[WHAT THIS TASK INVOLVES]
Your answer should be the lines below from the one holding "monoclinic Mn3Nb3Li4Te2O16 (Cm, #8)" through the one holding "Within r²SCAN, a N(O)", copied exactly and with nothing else.

[Collected data entries]
Within optB86b-vdW, rhombohedral AlBAs2 (R3m, #160) is found to have a calculated largest energy gap near the Fermi level of 0.405 eV and a calculated occupied-unoccupied gap of 0.405 eV.
monoclinic Mn3Nb3Li4Te2O16 (Cm, #8) was studied in r²SCAN (remark: not the ground state), where its calculated largest energy gap near the Fermi level equals 0.912 eV and its calculated occupied-unoccupied gap equals 0.912 eV.
CdZn4S5 (Cm) was studied in HSE06@PBE, where its calculated largest energy gap near the Fermi level equals 2.710 eV and its calculated occupied-unoccupied gap equals 2.710 eV. As measured, CdZn4S5 (alloy, F-43m) has a band gap of 3.25 eV (film, 190 nm, optical absorption).
A neutral V(S) center (next to 3 Sn) in trigonal SnHfS4 (P-3m1, #164) (cell size N_atoms = 24) was studied in HSE, where its calculated largest energy gap near the Fermi level equals 1.194 eV and its calculated occupied-unoccupied gap equals 1.194 eV.
A neutral V(Se) center in zinc selenide (cell size N_atoms = 32) was studied in HSE06@PBE, where its calculated largest energy gap near the Fermi level equals 2.500 eV and its calculated occupied-unoccupied gap equals 2.500 eV. Experiment gives undoped ZnSe (sphalerite, F-43m) a band gap of 2.58 eV (at Γ).
Within r²SCAN, a N(O) center (next to 3 La and 1 Lu) in trigonal Lu2Y2La2O9 (P3m1, #156) (1 of 27 replaced) is found to have a calculated largest energy gap near the Fermi level of 3.606 eV and a calculated occupied-unoccupied gap of 0.000 eV.
A Ba(Rb) center (site 1 of 2) in rhombohedral Sn2Rb2O3 (R-3m, #166) (1 of 8 replaced) was studied in HSE, where its calculated largest energy gap near the Fermi level equals 1.311 eV, its calculated occupied-unoccupied gap equals 0.000 eV and its maximum local spin moment equals 0.041 μ_B.
Within r²SCAN, a Pb(In) center (site 1 of 2) in monoclinic In3Sc4N7 (C2/m, #12) (16.7% Pb-doped) is found to have a calculated largest energy gap near the Fermi level of 1.186 eV and a calculated occupied-unoccupied gap of 0.000 eV.
Within GGA-PBE, Sb substituting for Si (site 1 of 2) in SnGe3Si2N8 (Pm) (1 in 4) is found to have a calculated largest energy gap near the Fermi level of 1.493 eV and a calculated occupied-unoccupied gap of 0.000 eV.
A neutral V(O) center (next to 1 Hf and 1 Zr) in tetragonal ordered Hf0.75Zr0.25O2 (I-42m, #121) (cell size N_atoms = 24) was studied in GGA-PBE, where its calculated largest energy gap near the Fermi level equals 2.594 eV and its calculated occupied-unoccupied gap equals 1.137 eV.
Within HSE06@PBE, a Bi(Zn) center (next to 3 S and 1 Se) in rhombohedral ordered ZnS0.5Se0.5 (R3m, #160) (1 of 14 replaced) is found to have a calculated largest energy gap near the Fermi level of 1.642 eV, a calculated occupied-unoccupied gap of 0.851 eV, a total spin moment per cell of 1 μ_B and a maximum local spin moment of 0.234 μ_B.
tetragonal ordered Hf0.25Zr0.75O2 (I-42m, #121) was studied in TPSS, where its calculated largest energy gap near the Fermi level equals 4.365 eV and its calculated occupied-unoccupied gap equals 4.365 eV.
Within HSE, a Bi(Te) center (site 2 of 2) in trigonal Zn3STe2 (P3m1, #156) (12.5% Bi-doped) (remark: doubtful: a missing or small moment may come from starting with too little spin, or none) is found to have a calculated largest energy gap near the Fermi level of 0.470 eV, a calculated occupied-unoccupied gap of 0.000 eV, a total spin moment per cell of 0.000 μ_B and a maximum local spin moment of 0.000 μ_B.
triclinic AlGaO3 (P-1, #2) was studied in PBE0@PBE, where its calculated largest energy gap near the Fermi level equals 5.812 eV and its calculated occupied-unoccupied gap equals 5.812 eV. In the lab, AlGaO3 (alloy, R-3c) shows a band gap of 6.45 eV (film, XPS energy-loss onset).
Within LDA, a neutral As interstitial in GaAs (I-4m2) (under -2% of biaxial strain in the (001) plane, 32-atom cell) is found to have a calculated largest energy gap near the Fermi level of 0.318 eV and a calculated occupied-unoccupied gap of 0.000 eV. In experiments on undoped GaAs (F-43m), the band gap is 1.35 eV (direct).
Pb substituting for In in CuPt-ordered InAlP2 (R3m) (1 in 7) was studied in PBE+D3, where its calculated largest energy gap near the Fermi level equals 0.741 eV and its calculated occupied-unoccupied gap equals 0.000 eV. Measurements on Al0.5In0.5P (alloy, F-43m) find a smallest direct gap of 2.61 eV (film, 6e+17 carriers per cm³, p-type cladding layer in laser structure, photoreflectance).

[RESPONSE]
monoclinic Mn3Nb3Li4Te2O16 (Cm, #8) was studied in r²SCAN (remark: not the ground state), where its calculated largest energy gap near the Fermi level equals 0.912 eV and its calculated occupied-unoccupied gap equals 0.912 eV.
CdZn4S5 (Cm) was studied in HSE06@PBE, where its calculated largest energy gap near the Fermi level equals 2.710 eV and its calculated occupied-unoccupied gap equals 2.710 eV. As measured, CdZn4S5 (alloy, F-43m) has a band gap of 3.25 eV (film, 190 nm, optical absorption).
A neutral V(S) center (next to 3 Sn) in trigonal SnHfS4 (P-3m1, #164) (cell size N_atoms = 24) was studied in HSE, where its calculated largest energy gap near the Fermi level equals 1.194 eV and its calculated occupied-unoccupied gap equals 1.194 eV.
A neutral V(Se) center in zinc selenide (cell size N_atoms = 32) was studied in HSE06@PBE, where its calculated largest energy gap near the Fermi level equals 2.500 eV and its calculated occupied-unoccupied gap equals 2.500 eV. Experiment gives undoped ZnSe (sphalerite, F-43m) a band gap of 2.58 eV (at Γ).
Within r²SCAN, a N(O) center (next to 3 La and 1 Lu) in trigonal Lu2Y2La2O9 (P3m1, #156) (1 of 27 replaced) is found to have a calculated largest energy gap near the Fermi level of 3.606 eV and a calculated occupied-unoccupied gap of 0.000 eV.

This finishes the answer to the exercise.